Turn 10’s Forza franchise started off with the unenviable task of having to make believers out of serious skeptics. “You’re really going to try to compete with Gran Turismo? Who does that? Who does that and succeeds?”
But with involving gameplay, Microsoft’s excellent Xbox Live service and an adherence to its own vision while listening to customers, the Washington game studio has built something every bit as good and often better than what’s recently come out of the vaunted Polyphony Digital offices in Japan.
While the first four generations of Forza focused, like the GT franchise, on track driving, Turn 10 is taking on open-road games such as EA’s Need For Speed with Forza Horizon, available on Oct. 23.

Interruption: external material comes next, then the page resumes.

Simulation summary

When LaYAgAl in F$\bar{4}$3m, no. 216 is calculated with r²SCAN, the number of 5d electrons per lanthanum atom in filled states is 2.4, the centre of gravity of the occupied La 5d states with respect to the Fermi energy is -1.97 eV, the number of 4f electrons per lanthanum atom in filled states is 0.1, the centre of gravity of the occupied La 4f states with respect to the Fermi energy is -1.30 eV, the number of 4d electrons per yttrium atom in filled states is 1.8 and the centre of gravity of the occupied Y 4d states with respect to the Fermi energy is -1.82 eV. We ran r²SCAN on NbVCu$_{2}$Ge$_{4}$ in P4mm, no. 99 and found that its number of 4d electrons per niobium atom in filled states is 4.5, its centre of gravity of the occupied Nb 4d states with respect to the Fermi energy is -2.82 eV, its number of 3d electrons per vanadium atom in filled states is 4.1, its centre of gravity of the occupied V 3d states with respect to the Fermi energy is -1.93 eV, its number of 3d electrons per copper atom in filled states is 9.7 and its centre of gravity of the occupied Cu 3d states with respect to the Fermi energy is -3.82 eV. When ScCu3Zn2 in P63/mmc is calculated with r²SCAN, the number of 3d electrons per scandium atom in filled states is 2.0, the centre of gravity of the occupied Sc 3d states with respect to the Fermi energy is -2.09 eV, the number of 3d electrons per copper atom in filled states is 9.8, the centre of gravity of the occupied Cu 3d states with respect to the Fermi energy is -3.35 eV, the number of 3d electrons per zinc atom in filled states is 10 and the centre of gravity of the occupied Zn 3d states with respect to the Fermi energy is -7.49 eV. We ran r²SCAN on Er$_{3}$Ni$_{6}$Ga$_{2}$ in Im$\bar{3}$m, no. 229 and found that its number of 4p electrons per gallium atom in filled states is 2.5 and its centre of gravity of the occupied Ga 4p states with respect to the Fermi energy is -3.39 eV. We ran r²SCAN on Rh$_{2}$InSn in I4/mmm, no. 139 and found that its number of 4d electrons per rhodium atom in filled states is 8.5, its centre of gravity of the occupied Rh 4d states with respect to the Fermi energy is -2.74 eV, its number of 5s electrons per indium atom in filled states is 1.0, its centre of gravity of the occupied In 5s states with respect to the Fermi energy is -7.14 eV, its number of 5p electrons per indium atom in filled states is 2.0 and its centre of gravity of the occupied In 5p states with respect to the Fermi energy is -4.66 eV. We ran r²SCAN on CaSn(SO$_{4}$)$_{3}$ in R3c, no. 161 and found that its number of 2p electrons per oxygen atom in filled states is 4.9 and its band center ε_2p − E$_{VBM}$ of occupied O states is -2.83 eV. When Fe$_{2}$AlSi in P4/mmm, no. 123 is calculated with r²SCAN, the number of 3d electrons per iron atom in filled states is 7.2, the centre of gravity of the occupied Fe 3d states with respect to the Fermi energy is -1.55 eV, the number of 3p electrons per aluminum atom in filled states is 2.2, the centre of gravity of the occupied Al 3p states with respect to the Fermi energy is -4.53 eV, the number of 3p electrons per silicon atom in filled states is 2.8 and the centre of gravity of the occupied Si 3p states with respect to the Fermi energy is -4.83 eV. When Zr$_{2}$TiPd$_{4}$As$_{4}$ in Pm, no. 6 is calculated with r²SCAN, the number of 4s electrons per arsenic atom in filled states is 1.6, the centre of gravity of the occupied As 4s states with respect to the Fermi energy is -11.97 eV, the number of 4p electrons per arsenic atom in filled states is 3.7 and the centre of gravity of the occupied As 4p states with respect to the Fermi energy is -4.04 eV. We ran r²SCAN on Co2ZrAl in Fm-3m and found that its number of 3d electrons per cobalt atom in filled states is 7.8, its centre of gravity of the occupied Co 3d states with respect to the Fermi energy is -2.23 eV, its number of 4d electrons per zirconium atom in filled states is 3.3, its centre of gravity of the occupied Zr 4d states with respect to the Fermi energy is -2.75 eV, its number of 3p electrons per aluminum atom in filled states is 2.5 and its centre of gravity of the occupied Al 3p states with respect to the Fermi energy is -3.22 eV. We ran r²SCAN on Er(HSO4)3 in P21/c and found that its number of 5d electrons per erbium atom in filled states is 1.2, its band center ε_5d − E$_{VBM}$ of occupied Er states is -4.58 eV, its number of 1s electrons per hydrogen atom in filled states is 0.4, its band center ε_1s − E$_{VBM}$ of occupied H states is -8.22 eV, its number of 3p electrons per sulfur atom in filled states is 1.3 and its band center ε_3p − E$_{VBM}$ of occupied S states is -6.23 eV. We ran r²SCAN on LuCoGe in Pnma and found that its number of 5d electrons per lutetium atom in filled states is 2.3, its centre of gravity of the occupied Lu 5d states with respect to the Fermi energy is -2.87 eV, its number of 4f electrons per lutetium atom in filled states is 14, its centre of gravity of the occupied Lu 4f states with respect to the Fermi energy is -4.61 eV, its number of 3d electrons per cobalt atom in filled states is 7.9 and its centre of gravity of the occupied Co 3d states with respect to the Fermi energy is -1.96 eV. We ran r²SCAN on CaPdZn$_{3}$ in Cmcm, no. 63 and found that its number of 4d electrons per palladium atom in filled states is 9.6, its centre of gravity of the occupied Pd 4d states with respect to the Fermi energy is -3.11 eV, its number of 3d electrons per zinc atom in filled states is 10 and its centre of gravity of the occupied Zn 3d states with respect to the Fermi energy is -7.46 eV. When C$_{3}$H$_{3}$N$_{3}$O$_{2}$ in P2$_{1}$/c, no. 14 is calculated with r2SCAN+rVV10, the number of 2p electrons per carbon atom in filled states is 2.5, the band center ε_2p − E$_{VBM}$ of occupied C states is -4.86 eV, the number of 1s electrons per hydrogen atom in filled states is 0.6, the band center ε_1s − E$_{VBM}$ of occupied H states is -6.76 eV, the number of 2p electrons per oxygen atom in filled states is 4.4 and the band center ε_2p − E$_{VBM}$ of occupied O states is -3.16 eV. We ran r²SCAN on LiTl$_{2}$SbO$_{6}$ in R3, no. 146 and found that its number of 5p electrons per antimony atom in filled states is 1.1, its band center ε_5p − E$_{VBM}$ of occupied Sb states is -3.96 eV, its number of 2p electrons per oxygen atom in filled states is 5.0 and its band center ε_2p − E$_{VBM}$ of occupied O states is -1.96 eV. When Na$_{3}$Ni$_{3}$AsO$_{8}$ in P$\bar{1}$, no. 2 is calculated with r2SCAN+U, the number of 3d electrons per nickel atom in filled states is 8.1, the band center ε_3d − E$_{VBM}$ of occupied Ni states is -3.43 eV, the number of 4s electrons per arsenic atom in filled states is 0.7, the band center ε_4s − E$_{VBM}$ of occupied As states is -9.74 eV, the number of 4p electrons per arsenic atom in filled states is 1.1 and the band center ε_4p − E$_{VBM}$ of occupied As states is -6.03 eV. When Y$_{2}$Rh$_{3}$Sn$_{5}$ in Cmc2$_{1}$, no. 36 is calculated with r²SCAN, the number of 5p electrons per tin atom in filled states is 2.6 and the centre of gravity of the occupied Sn 5p states with respect to the Fermi energy is -3.14 eV.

Centered around some fictional manner of driving-and-music gathering called the “Horizon Festival,” the new game is a result of the Turn 10 crew spending four months shooting and mapping roads in Colorado, then tweaking them for maximum in-game effect.
But beyond asphalt ribbons, Horizon will also allow gamers to try their hand at racing on 65 discrete surfaces.
The whole car list will be available later this summer, but the trailer features a Mitsubishi Evo X, the Audi SWB Sport quattro homologation special and, of course, the SRT Viper. Was that a nod to Keisuke Takahashi‘s yellow FD RX-7? Dorifto Colorado? Yes, please!